Sunday, July 10, 2016

Back To The Abbey

Wandering a bit off the beaten path for this one.


As all two of you know already, I usually natter on about this video game or that video game or some other damned video game.  This entry is a bit different.


Today I'm talking about books.


Specifically the old Redwall series by Brian Jacques.  You can go on and mock me if you like, call me immature or a furry (or furmature, the hell ever).  But there's just something special about these things.  I can go out there and follow a video game badass and how he's saving the world, or rampage about and save the universe, or even go out on a quest to preserve existence itself.  But inevitably, inexorably, I wind up back with my nose in a book about woodland creatures hanging out and living idyllic lives (or earning a shot at idyllic lives, or reclaiming idyllic lives) in benign, homey places, fighting off various barbarous hordes.
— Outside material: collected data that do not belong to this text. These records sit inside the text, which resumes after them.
Relaxed crystal structures

Co4OsPt3 (P-6m2), relaxed in r2SCAN:
{"group": "P-6m2", "cell": {"a": 5.367, "c": 4.239}, "sites": [["Os", "1a", 0, 0, 0], ["Pt", "3j", 0.5005, 0.4995, 0], ["Co", "1f", "2/3", "1/3", 0.5], ["Co", "3k", 0.1626, 0.8374, 0.5]]}

CoPt (P-6m2), relaxed in r2SCAN:
{"group": "P-6m2", "cell": {"a": 2.699, "c": 4.239}, "sites": [["Co", "1b", 0, 0, 0.5], ["Pt", "1e", "2/3", "1/3", 0]]}

Co2IrB (Pnma), relaxed in r2SCAN:
{"group": "Pnma", "cell": {"a": 5.364, "b": 6.903, "c": 4.457}, "sites": [["Ir", "4c", 0.0279, 0.25, 0.8661], ["Co", "8d", 0.1824, 0.0622, 0.3553], ["B", "4c", 0.8828, 0.25, 0.4167]]}

Co32IrB31 (Cm), relaxed in r2SCAN:
{"group": "Cm", "cell": {"a": 10.387, "b": 12.277, "c": 7.86, "beta": 90.85}, "sites": [["Ir", "2a", 0.0226, 0, 0.3213], ["Co", "2a", 0.1046, 0, 0.041], ["Co", "2a", 0.0958, 0, 0.5963], ["Co", "2a", 0.5876, 0, 0.0638], ["Co", "2a", 0.5886, 0, 0.5624], ["Co", "2a", 0.3394, 0, 0.1847], ["Co", "2a", 0.3377, 0, 0.6819], ["Co", "2a", 0.8166, 0, 0.1804], ["Co", "2a", 0.8425, 0, 0.6877], ["B", "2a", 0.0151, 0, 0.82], ["B", "2a", 0.5158, 0, 0.3128], ["B", "2a", 0.5159, 0, 0.8093], ["B", "2a", 0.2543, 0, 0.4276], ["B", "2a", 0.2749, 0, 0.9313], ["B", "2a", 0.7689, 0, 0.4405], ["B", "2a", 0.7633, 0, 0.9322], ["Co", "4b", 0.1808, 0.1413, 0.3033], ["Co", "4b", 0.162, 0.1298, 0.8148], ["Co", "4b", 0.6603, 0.1255, 0.3164], ["Co", "4b", 0.6611, 0.1239, 0.8109], ["Co", "4b", 0.4126, 0.1266, 0.434], ["Co", "4b", 0.4136, 0.1233, 0.935], ["Co", "4b", 0.8981, 0.1368, 0.4539], ["Co", "4b", 0.9106, 0.1234, 0.939], ["B", "4b", 0.2396, 0.1277, 0.0563], ["B", "4b", 0.2348, 0.1243, 0.5621], ["B", "4b", 0.7322, 0.1249, 0.0596], ["B", "4b", 0.7286, 0.1248, 0.5669], ["B", "4b", 0.4842, 0.124, 0.1873], ["B", "4b", 0.4832, 0.1242, 0.6866], ["B", "4b", 0.9897, 0.133, 0.1788], ["B", "4b", 0.9818, 0.128, 0.6946], ["Co", "4b", 0.0903, 0.2541, 0.0593], ["Co", "4b", 0.0891, 0.2491, 0.5644], ["Co", "4b", 0.347, 0.2538, 0.1822], ["Co", "4b", 0.3385, 0.2465, 0.6926], ["B", "4b", 0.0207, 0.2514, 0.3127], ["B", "4b", 0.0166, 0.2518, 0.8125], ["B", "4b", 0.2658, 0.2501, 0.4451], ["B", "4b", 0.268, 0.2513, 0.9378]]}

Co36IrB35 (P1), relaxed in r2SCAN:
{"group": "P1", "cell": {"a": 7.153, "b": 9.198, "c": 11.776, "alpha": 89.97, "beta": 57.35, "gamma": 64.55}, "sites": [["Ir", "1a", 0.0483, 0.0658, 0.1986], ["Co", "1a", 0.2065, 0.0143, 0.9574], ["Co", "1a", 0.1875, 0.0228, 0.3369], ["Co", "1a", 0.1774, 0.0235, 0.6524], ["Co", "1a", 0.182, 0.3608, 0.9785], ["Co", "1a", 0.1785, 0.3579, 0.3171], ["Co", "1a", 0.1841, 0.3576, 0.6495], ["Co", "1a", 0.1756, 0.6874, 0.9803], ["Co", "1a", 0.1822, 0.6889, 0.3154], ["Co", "1a", 0.1752, 0.6904, 0.6524], ["Co", "1a", 0.6737, 0.8584, 0.8989], ["Co", "1a", 0.671, 0.8581, 0.2312], ["Co", "1a", 0.6755, 0.8519, 0.5694], ["Co", "1a", 0.6922, 0.1918, 0.8914], ["Co", "1a", 0.6366, 0.2031, 0.2423], ["Co", "1a", 0.6894, 0.1869, 0.5615], ["Co", "1a", 0.6928, 0.5136, 0.8915], ["Co", "1a", 0.6814, 0.5239, 0.231], ["Co", "1a", 0.6766, 0.53, 0.5695], ["Co", "1a", 0.3589, 0.1539, 0.0828], ["Co", "1a", 0.3196, 0.1476, 0.4424], ["Co", "1a", 0.3281, 0.1443, 0.7648], ["Co", "1a", 0.3267, 0.4759, 0.0988], ["Co", "1a", 0.3214, 0.4769, 0.4377], ["Co", "1a", 0.3254, 0.4752, 0.7666], ["Co", "1a", 0.3586, 0.7715, 0.0831], ["Co", "1a", 0.3212, 0.8052, 0.4391], ["Co", "1a", 0.3199, 0.8064, 0.7678], ["Co", "1a", 0.8225, 0.9771, 0.0172], ["Co", "1a", 0.7961, 0.9642, 0.3684], ["Co", "1a", 0.8254, 0.9741, 0.6834], ["Co", "1a", 0.8275, 0.3067, 0.0184], ["Co", "1a", 0.7975, 0.3358, 0.3688], ["Co", "1a", 0.8248, 0.3097, 0.683], ["Co", "1a", 0.8207, 0.6424, 0.0158], ["Co", "1a", 0.821, 0.6434, 0.3508], ["Co", "1a", 0.8283, 0.6399, 0.6832], ["B", "1a", 0.0301, 0.0736, 0.54], ["B", "1a", 0.0377, 0.0705, 0.8613], ["B", "1a", 0.0398, 0.4078, 0.1954], ["B", "1a", 0.0343, 0.4072, 0.5322], ["B", "1a", 0.0388, 0.4051, 0.862], ["B", "1a", 0.0341, 0.735, 0.1964], ["B", "1a", 0.0328, 0.7371, 0.5315], ["B", "1a", 0.029, 0.7392, 0.8648], ["B", "1a", 0.5022, 0.9148, 0.1177], ["B", "1a", 0.5208, 0.9054, 0.4526], ["B", "1a", 0.5489, 0.8991, 0.7732], ["B", "1a", 0.5402, 0.2421, 0.1101], ["B", "1a", 0.5409, 0.2368, 0.4476], ["B", "1a", 0.5386, 0.2393, 0.7784], ["B", "1a", 0.5439, 0.5646, 0.1132], ["B", "1a", 0.524, 0.5785, 0.4531], ["B", "1a", 0.5346, 0.5709, 0.7801], ["B", "1a", 0.4778, 0.0947, 0.8791], ["B", "1a", 0.4644, 0.0944, 0.219], ["B", "1a", 0.4599, 0.096, 0.5582], ["B", "1a", 0.4719, 0.427, 0.8825], ["B", "1a", 0.467, 0.4289, 0.22], ["B", "1a", 0.4598, 0.4316, 0.5585], ["B", "1a", 0.477, 0.7534, 0.8788], ["B", "1a", 0.4656, 0.7604, 0.2189], ["B", "1a", 0.4648, 0.7609, 0.5553], ["B", "1a", 0.9653, 0.9273, 0.8043], ["B", "1a", 0.9644, 0.9157, 0.1322], ["B", "1a", 0.9652, 0.9235, 0.4735], ["B", "1a", 0.9746, 0.2595, 0.8014], ["B", "1a", 0.973, 0.2716, 0.1314], ["B", "1a", 0.9644, 0.267, 0.4751], ["B", "1a", 0.968, 0.594, 0.8033], ["B", "1a", 0.9667, 0.5949, 0.1352], ["B", "1a", 0.968, 0.594, 0.4704]]}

I enjoy these things immensely, even with some of the flaws that the series shows (and in some cases embraces).  And as time goes on, even when I start picking at it, I find more reasons to like it.  They're strictly formula, with variations on a few literary themes and archetypes, which actually seems to enhance things somehow (time is like a river, and history repeats).  The eponymous Redwall Abbey changes so much between books, that it comes across as a benign version of frickin' Castlevania (but instead of mysterious wall chickens, we have fractious roof sparrows--at least early on, dammit Mattimeo), but it works out quite well most of the time.  The place started out as frickin' huge relative to the inhabitants; enough so that in the very first book, Redwall, none of the abbey dwellers had been on the main roof, or even the second floor rafters and attic above in living memory, and it's a major undertaking to get up there, akin to actual mountain climbing.  What they do when the roof needs fixing is anybody's guess.  Later on in the series, Redwall Abbey is much more reasonable in scale and feasible to explore (though still pretty blasted big).
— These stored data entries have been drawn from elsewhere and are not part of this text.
Relaxed structures: RuAs2

In RuAs2, every As atom was replaced by P or Sb. Each began in the structure of RuAs2, and the atoms and the lattice relaxed within its symmetry.

RuP2 (Pnnm), relaxed in PBEsol (VASP):
{"group": "Pnnm", "cell": {"a": 5.102, "b": 5.869, "c": 2.862}, "sites": [["P", "4g", 0.1624, 0.3719, 0], ["Ru", "2a", 0, 0, 0]]}

RuSb2 (Pnnm), relaxed in PBEsol (VASP):
{"group": "Pnnm", "cell": {"a": 5.954, "b": 6.663, "c": 3.176}, "sites": [["Ru", "2a", 0, 0, 0], ["Sb", "4g", 0.1823, 0.357, 0]]}

RuSb2 (Pnnm), relaxed in PBE (GPAW):
{"group": "Pnnm", "cell": {"a": 6.011, "b": 6.736, "c": 3.219}, "sites": [["Ru", "2a", 0, 0, 0], ["Sb", "4g", 0.182, 0.3577, 0]]}

RuP2 (Pnnm), held on the lattice of RuAs2, relaxed in PBEsol (VASP):
{"group": "Pnnm", "cell": {"a": 5.431, "b": 6.171, "c": 2.967}, "sites": [["P", "4g", 0.1679, 0.3729, 0], ["Ru", "2a", 0, 0, 0]]}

There's plenty of swashbuckling adventure, but it is tempered with a good deal of reality and (for lack of a better term) human tragedy.  The good guys typically kick asses and take names, but they bleed, they get shook up and shocked, they get scared and scarred, and they can and do die.  The bad guys are usually fairly shallow; they're evil for evil's sake, strongly implied to born that way and beyond redemption (Outcast of Redwall), though as the series went on, they'd get a bit more rounded and a bit of different character traits.  There were even sympathetic villains (mostly low-ranking horde minions) and even one or two redeemed villains here and there, to contrast with nominally good characters that are deeply flawed or outright reprehensible (Taggerung having two big examples, with an extreme child abuser that died 'offscreen' and a tribe that practices human sacrifice that fortunately ends with the heroes' arrival).


I find it funny that birds in this series are wild cards.  It doesn't even matter if they're a typically predatory species or not; we have typically heroic hawks and falcons, with eagles that have to be impressed by a protagonist somehow before joining the ranks of good, ravens and crows that are pretty much orcs with wings, and owls that are all over the alignment chart.


Hell, I can just go on and on about the characters.  I need to stop for now, but I'll probably make this a sub-series within the overall blog.  The Harvest Never Rests, and don't ever mess with badgers.